Making Different Predictions with the same Key Economic Indicators – A Story of our Market

The stock market goes up, down, and around

Sounds like an analyst on the news. So many advisors and influencers think they have the answers or the next hot technical analysis to predict the market. Then over the next 10 years you find out that you would have been in the same spot going the traditional safe route of dollar cost averaging into some ETFs.

I get it. I want the quick win too. The mighty windfall that will have you retiring the next day. The windfall that you’ll be living off of for years and will be able to set generations of your family up with lasting wealth.

The thing is no one can really predict the future of any market (if we could I would be a richer than Iron Man). All we have is historical patterns and other variables like rising interest rates, the job reports, and other economic factors to predict where the markets will go and make an educated bet. So instead of making bets like I do on my options trades let’s take a look at some historical indicators of good, bad, and everything in between on markets.

Key Economic Variables

1) Interest rates: We’ve covered how rising rates can affect you and what has happened in the past. Interest rates are an indicator of what the Fed is doing to combat inflation and control whether or not the economy drives into a recession.

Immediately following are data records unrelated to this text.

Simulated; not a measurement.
{"formula": "Fe3Pd6Pt", "space_group": "P2_1/m", "property": "plasma frequency and Fermi velocity", "method": {"name": "r²SCAN", "program": "The DFT code and BoltzTraP2 26.3.1", "known_error": "In our tests on 28 metals, its plasma frequencies missed the measured ones by 13% in the median and were mostly too high, most of all in the magnets Fe and FeSn, at 1.7 and 2.6 times the measured."}, "notes": ["BoltzTraP2 interpolated the bands from 4005 irreducible k-points. The sums over the Fermi surface are at 300 K, without spin–orbit coupling. The plasma frequency is Drude's, unscreened. All electrons are taken to have one mean free path λ, which isn't calculated. Correlations that make electrons heavier are left out.", "These are the figures of the magnetic order that is given, and can change much with that order.", "The remaining notes are on the crystal's structure and ground state.", "r²SCAN puts the magnetic metals Cr, Fe and Co too low in energy beside many of their compounds, so one that has been made can seem unstable, most of all where that element is among its competing phases.", "r²SCAN can give a metal moments that are too large, or that the real one lacks, and can choose the wrong order."], "values": {"plasma_frequency_eV": 3.92, "rms_fermi_velocity_1e5_m_per_s": 4.01, "resistivity_times_mean_free_path_1e-16_ohm_m2": 18.3, "lowest_plasma_frequency_eV": 3.78, "highest_plasma_frequency_eV": 4.15, "resistivity_times_mean_free_path_along_best_axis_1e-16_ohm_m2": 15.8, "resistivity_times_mean_free_path_along_worst_axis_1e-16_ohm_m2": 21.2, "spin_polarisation_of_current_percent": 80}, "structure": {"cell": {"a": 7.211, "b": 4.468, "c": 9.593, "beta": 111.05}, "sites": [["Fe", "2e", 0.0809, 0.25, 0.2256], ["Fe", "2e", 0.2914, 0.25, 0.0205], ["Fe", "2e", 0.6813, 0.25, 0.6146], ["Pd", "2e", 0.0811, 0.25, 0.7307], ["Pd", "2e", 0.3004, 0.25, 0.5262], ["Pd", "2e", 0.465, 0.25, 0.3137], ["Pd", "2e", 0.4951, 0.25, 0.8336], ["Pd", "2e", 0.6959, 0.25, 0.129], ["Pd", "2e", 0.8948, 0.25, 0.9272], ["Pt", "2e", 0.8914, 0.25, 0.4305]], "relaxed_in": "r²SCAN", "starting_structure": "a calculated one from the Alexandria database"}, "ground_state": {"method": "r²SCAN", "program": "dft", "energy_above_hull_meV_per_atom": 68, "magnetic_order": "ferromagnetic"}, "notes_on_the_results": {"notes": ["The plasma frequency is 4.15 eV at 4° from c, 3.82 at 4° from the normal to the bc plane and 3.78 along b, with a root mean square of 3.92.", "The resistivity times λ is 15.8 × 10⁻¹⁶ Ω m² at 2° from the normal to the ab plane, 18.7 along b and 21.2 at 2° from a, with a harmonic mean of 18.3.", "The mean plasma frequency is 3.72 eV for the majority spin and 1.24 eV for the minority spin, which add in squares. In these sums the two spins have 0.13 and 0.39 states per eV and atom, with root-mean-square velocities of 7.52 and 1.47 × 10⁵ m/s. With one relaxation time, the current's spin polarisation is 80%, in favour of the majority spin."]}, "run_times": {"this_property": ["r²SCAN single point with band energies, 42 runs (20 atoms, 320 k-points, spin-polarised): from 48 s (bands at 80 k-points) to 6.6 min (bands at 191 k-points) on 16 vCPUs, summing to 71 min.", "BoltzTraP2, band interpolation and Boltzmann transport, 4 runs (20 atoms, 23 bands): from 14 s (80 irreducible k-points) to 28 s (1,473 irreducible k-points) on 4 vCPUs (AMD EPYC), summing to 77 s.", "BoltzTraP2, band interpolation and Boltzmann transport (20 atoms, 23 bands, 4,005 irreducible k-points): 58 s on 32 vCPUs (Intel Xeon).", "Together these used 19 vCPU-hours."]}}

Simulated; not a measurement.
{"formula": "Ba4PdAs", "space_group": "P2/m", "property": "one free layer's structure and bands, and the energy to peel it off the crystal", "method": {"name": "r²SCAN+rVV10", "program": "dft", "known_error": "In our tests its exfoliation energies lay within the wide scatter of measurements for three crystals and 35% under the one measurement for a fourth, and of gapless layers only graphene has been compared, whose work function it put 0.3 eV too low."}, "notes": ["The layer's values leave out spin–orbit coupling.", "The layer was relaxed with about 14 Å of vacuum between its images, keeping its symmetry, and wasn't tested for distortions or unstable vibrations. Its cell is converged to about 0.3% by its stress, with any steps made between relaxations in fixed cells.", "The space group and the ground state are the bulk crystal's, as are the sizes of the errors in the later notes, though their warnings about the method hold for the layer too."], "caution": "Some of these results are doubtful; see the notes after them.", "values": {"exfoliation_energy_meV_per_Å2": 34.6, "exfoliation_energy_meV_per_atom": 218, "layer_band_gap_eV": 0.0, "layer_states_at_fermi_level_per_eV_per_atom": 1.0, "layer_work_function_eV": 2.68, "layer_magnetic_order": "none", "layer_thickness_between_outermost_nuclei_Å": 3.37, "layer_strain_when_freed_percent": {"least": 1.1, "greatest": 1.6}, "layer_spacing_in_the_crystal_Å": 7.76, "shortest_contact_between_layers_Å": 5.06}, "structure": {"free_layer": {"layer_group_in_its_standard_setting": "p2/m11", "cell": {"a": 4.701, "b": 8.263, "gamma": 90.0}, "columns": ["element", "x", "y", "height_Å"], "atoms": [["Ba", 0.5, 0.6676, -1.683], ["Ba", 0.0, 0.1791, -1.653], ["Ba", 0.0, 0.8209, 1.653], ["Ba", 0.5, 0.3324, 1.683], ["Pd", 0.0, 0.5, 0.0], ["As", 0.5, 0.0, 0.0]], "relaxed_in": "r²SCAN+rVV10"}, "bulk_crystal": {"cell": {"a": 8.188, "b": 4.65, "c": 8.134, "beta": 108.6}, "sites": [["Ba", "2m", 0.2234, 0, 0.745], ["Ba", "2n", 0.2236, 0.5, 0.2409], ["Pd", "1a", 0, 0, 0], ["As", "1f", 0, 0.5, 0.5]], "relaxed_in": "r²SCAN+rVV10", "starting_structure": "a calculated one from the Alexandria database"}}, "ground_state": {"method": "r²SCAN+rVV10", "program": "dft", "energy_above_hull_meV_per_atom": 80, "magnetic_order": "none"}, "notes_on_the_results": {"notes": ["Those differ slightly, which adds to the error of any difference between the runs, and can by itself fail a check.", "The shortest contact between the crystal's layers is Ba–Ba, which may be partly a chemical bond, unlike those in the van der Waals crystals of our tests."]}, "run_times": {"this_property": ["r²SCAN+rVV10 single point, 9 runs (6 atoms, 756 k-points): 14 to 31 s each on 16 vCPUs (AMD EPYC), summing to 3.3 min.", "r²SCAN+rVV10 single point, 2 runs (6 atoms, 84 k-points, cell with vacuum): 63 to 67 s each on 4 vCPUs (AMD EPYC).", "r²SCAN+rVV10 single point, 2 runs (6 atoms, 84 k-points, spin-polarised, cell with vacuum): 1.9 to 2.2 min each on 16 vCPUs (AMD EPYC).", "r²SCAN+rVV10 relaxation in a fixed cell, 4 runs (6 atoms, 84 k-points, cell with vacuum): from 68 s to 75 s (both of those: 4 steps) on 16 vCPUs (AMD EPYC), summing to 4.8 min.", "r²SCAN+rVV10 single point with band energies (6 atoms, 84 k-points, bands at 108 k-points, cell with vacuum): 27 s on 16 vCPUs (AMD EPYC).", "Together these used 3.5 vCPU-hours."]}}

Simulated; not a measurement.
{"formula": "NaAlVCl6", "space_group": "P-31c", "property": "effective masses", "method": {"name": "r²SCAN+U without spin–orbit coupling or phonons, as the bare bands' conductivity masses, averaged over each edge's carriers at 300 K", "program": "The DFT code and BoltzTraP2 26.3.1"}, "notes": ["A carrier's mass is the harmonic mean over directions.", "The distance to the next band is the least at one k-point, among the states within 0.1 eV of the edge.", "The masses are averaged over magnetic domains.", "The moments are held in their order, which a real crystal may have lost at 300 K. Another order, even of nearly the same energy, can halve or double a heavy mass.", "These masses can depend strongly on the U, and with the same U two codes differed by a quarter in one of our tests. Real carriers in such a crystal may hop as small polarons, which are left out.", "The remaining notes are on the crystal's structure and ground state.", "In our tests on five chlorides and bromides, the gap in r²SCAN with a U was up to 1.5 eV too narrow.", "r²SCAN+U can choose the wrong magnetic order, or give one to a crystal that really has none."], "caution": "Some of these results are doubtful; see the notes after them.", "values": {"electron_mass_mₑ": 21, "electron_masses_by_direction_mₑ": {"in the ab plane": 21, "along c": 22}, "electron_density_of_states_mass_mₑ": 15, "effective_density_of_conduction_states_at_300_K_per_cm3": 1.5e+21, "distance_to_the_next_conduction_band_of_its_spin_eV": 0.0, "hole_mass_mₑ": 23, "hole_masses_by_direction_mₑ": {"in the ab plane": 19, "along c": 40}, "hole_density_of_states_mass_mₑ": 15, "effective_density_of_valence_states_at_300_K_per_cm3": 1.4e+21, "distance_to_the_next_valence_band_of_its_spin_eV": 0.0}, "structure": {"cell": {"a": 6.246, "c": 12.148}, "sites": [["Na", "2b", 0, 0, 0], ["Al", "2c", "1/3", "2/3", 0.25], ["V", "2d", "2/3", "1/3", 0.25], ["Cl", "12i", 0.0188, 0.3702, 0.1393]], "relaxed_in": "r²SCAN+U (U = 1 eV on V)", "starting_structure": "a calculated one from the Alexandria database"}, "ground_state": {"method": "r²SCAN+U", "program": "dft", "energy_above_hull_meV_per_atom": 26, "magnetic_order": "antiferromagnetic"}, "notes_on_the_results": {"notes": ["The magnetic cell is twice as large as the crystal's primitive cell. That folds the bands, so the next band can be the same one, brought from another wavevector."], "on_the_method": {"known_error": "We have no test on magnets or on bands as narrow as its electrons' and holes', whose masses depend strongly on the functional and the U, and whose real carriers often hop as small polarons."}}, "run_times": {"this_property": ["r²SCAN+U single point with band energies, 5 runs (36 atoms, 54 k-points, spin-polarised): from 33 s (bands at 25 k-points) to 5.1 min (bands at 320 k-points) on 16 vCPUs, summing to 14 min.", "BoltzTraP2, band interpolation and Boltzmann transport (36 atoms, 28 bands, 183 irreducible k-points): 7 s on 4 vCPUs (AMD EPYC).", "Together these used 3.6 vCPU-hours."]}}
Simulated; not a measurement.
{"formula": "BaAl4Te7", "space_group": "Pmn2_1", "property": "Bader charges", "method": {"name": "r²SCAN+rVV10, with Bader's analysis of the density", "program": "our DFT code", "known_error": "In our tests on over 100 crystals, our DFT code's and VASP's mean charges of an element differed by 0.01 e in the median, and by about 0.3 e at most, in perchlorates, where our DFT code's match a calculation with all the electrons."}, "notes": ["Sites are numbered by element in the order of the structure's list, and are given only where an element's atoms differ by 0.05 e or more.", "A Bader charge is not an oxidation state: in a salt it's usually smaller, and in an alloy it also counts how the atoms share the space.", "Our own script averages the atoms' charges, and gives any maximum of the density on a bond between two like atoms of a non-metal or metalloid to those atoms.", "The values leave out spin–orbit coupling.", "The remaining notes are on the crystal's structure and ground state.", "The gap in r²SCAN+rVV10 is typically 20 to 30% too narrow, by our tests.", "With spin–orbit coupling a gap in r²SCAN+rVV10 is usually too narrow, so it needn't be nearer the real one than the gap without."], "caution": "The crystal's structure or ground state is in some doubt; see the notes after the results.", "structure": {"cell": {"a": 16.753, "b": 7.065, "c": 6.76}, "sites": [["Ba", "2a", 0, 0.1359, 0], ["Al", "4b", 0.121, 0.6649, 0.329], ["Al", "4b", 0.2488, 0.1792, 0.3446], ["Te", "2a", 0, 0.8594, 0.4619], ["Te", "4b", 0.1124, 0.3164, 0.4495], ["Te", "4b", 0.1131, 0.6888, 0.9452], ["Te", "4b", 0.2417, 0.1822, 0.9497]], "relaxed_in": "r²SCAN+rVV10", "starting_structure": "a calculated one from the Alexandria database"}, "values": {"mean_charges_e": {"Ba": 1.51, "Al": 1.99, "Te": -1.35}, "charges_of_unlike_sites_e": {"Te1": -1.33, "Te2": -1.34, "Te3": -1.34, "Te4": -1.39}, "mean_basin_volumes_Å3": {"Ba": 33.1, "Al": 8.3, "Te": 47.7}}, "ground_state": {"method": "r²SCAN+rVV10", "program": "our DFT code", "energy_above_hull_meV_per_atom": 33, "magnetic_order": "none"}, "notes_on_the_results": {"notes": ["The remaining notes are on the crystal's structure and ground state.", "The ground state's band edges weren't searched for again with spin–orbit coupling, so its gap with that may be too wide."]}, "run_times": {"this_property": ["Our DFT code, r²SCAN+rVV10 single point with Bader charges (24 atoms, 60 k-points): 26 s on 16 vCPUs (AMD EPYC)."]}}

2) Employment: There is a monthly report the Department of Labor puts out that includes number of jobs created by sector as well as the national unemployment rate. Low unemployment can signal a strong economy but can also predict high inflation – so that makes this one fun to ‘read into.’

3) Bell Weather Stocks: Obviously there are some stocks that are correlated to overall market health and that’s what this is. These are larger companies that are situated as market leaders. An example (and one I follow) is FedEx.

4) Inflation: We’ve also covered this a few times. Essentially the measure of how much the general price levels rise for specific goods and services. The most commonly used inflation indexes are the Consumer Price Index (CPI) and the Wholesale Price Index (WPI).

5) Gross Domestic Product (GDP): This provides the overall value of the goods and services that the economy produces and indicates whether it is growing or slowing. This is evaluated quarterly with 3 different reports (initial prediction, actual reading, then final report). It’s also broken down into consumer spending (below), business investment, and government spending. 

6) Consumer Spending: This makes up 2/3 of the U.S. GDP – so consumers mean a lot. The release from the Department of Commerce provides data on consumer spending, personal income data, and pricing information on inflation impacting how much a consumer has to spend to buy an item.

7) Home Sales & Home Building: A report provided sharing information on median and average home prices all based on contracts to buy or sell homes. There is also a report that shares the number of houses a builder starts working on and number of permits obtained. These are both regional and national reports. With a home being one of the largest (if not THE largest) purchase in a consumers life this is an important one to track.

Opening that old Macroeconomics Book again

Using these indicators and all the knowledge we’ve gained from our past, these are still just indicators to predict where the economy can go. When advisors, market experts, Uncle John, or the influencer hits with a few really strong predictions remember that they’re looking at the same indicators the people making the OPPOSITE predictions are using. What does that mean? That really no one really knows where the market is going to go and what’s actually going to happen outside of forecasting based on historical data.

To prepare for the unknown I’ve done the below…

1) Reduce unneeded debt: I’ve paid off certain credit cards or loans or traded in cars before at certain points in my life. My thought here was getting rid of a monthly payment to prepare for the worst and keep a little more cash on hand.

2) Maintain an emergency fund: Ever since I could actually save money for a an emergency I had some cash in an FDIC insured High-Yield bank. I currently have mine spread through Wealthfront, Ally, and Yotta.

3) If capable diversify: I’m a believer that it’s not always smart to diversify if you’re limited in the capital you have to deploy. Example is I would have never been able to get into real estate if I didn’t liquidate my stock portfolio early in my investing career. The appreciation of my real estate allowed me to get back into the market and see further growth. With that said, I am diversified now and keep a certain percentage of my net worth in different types of investments.

4) Get control of your emotions: Whenever I’ve lost money it’s because I’ve listened to my whacky emotions and didn’t stay the course. I’ve lost money in options, real estate, the stock market by selling too early – all of these losses came when I should have just held strong. Figure out a way to get

There are plenty of other things you can do to prepare for the unknown markets but one thing is for sure – people can’t predict the future so don’t place your bets on those predictions.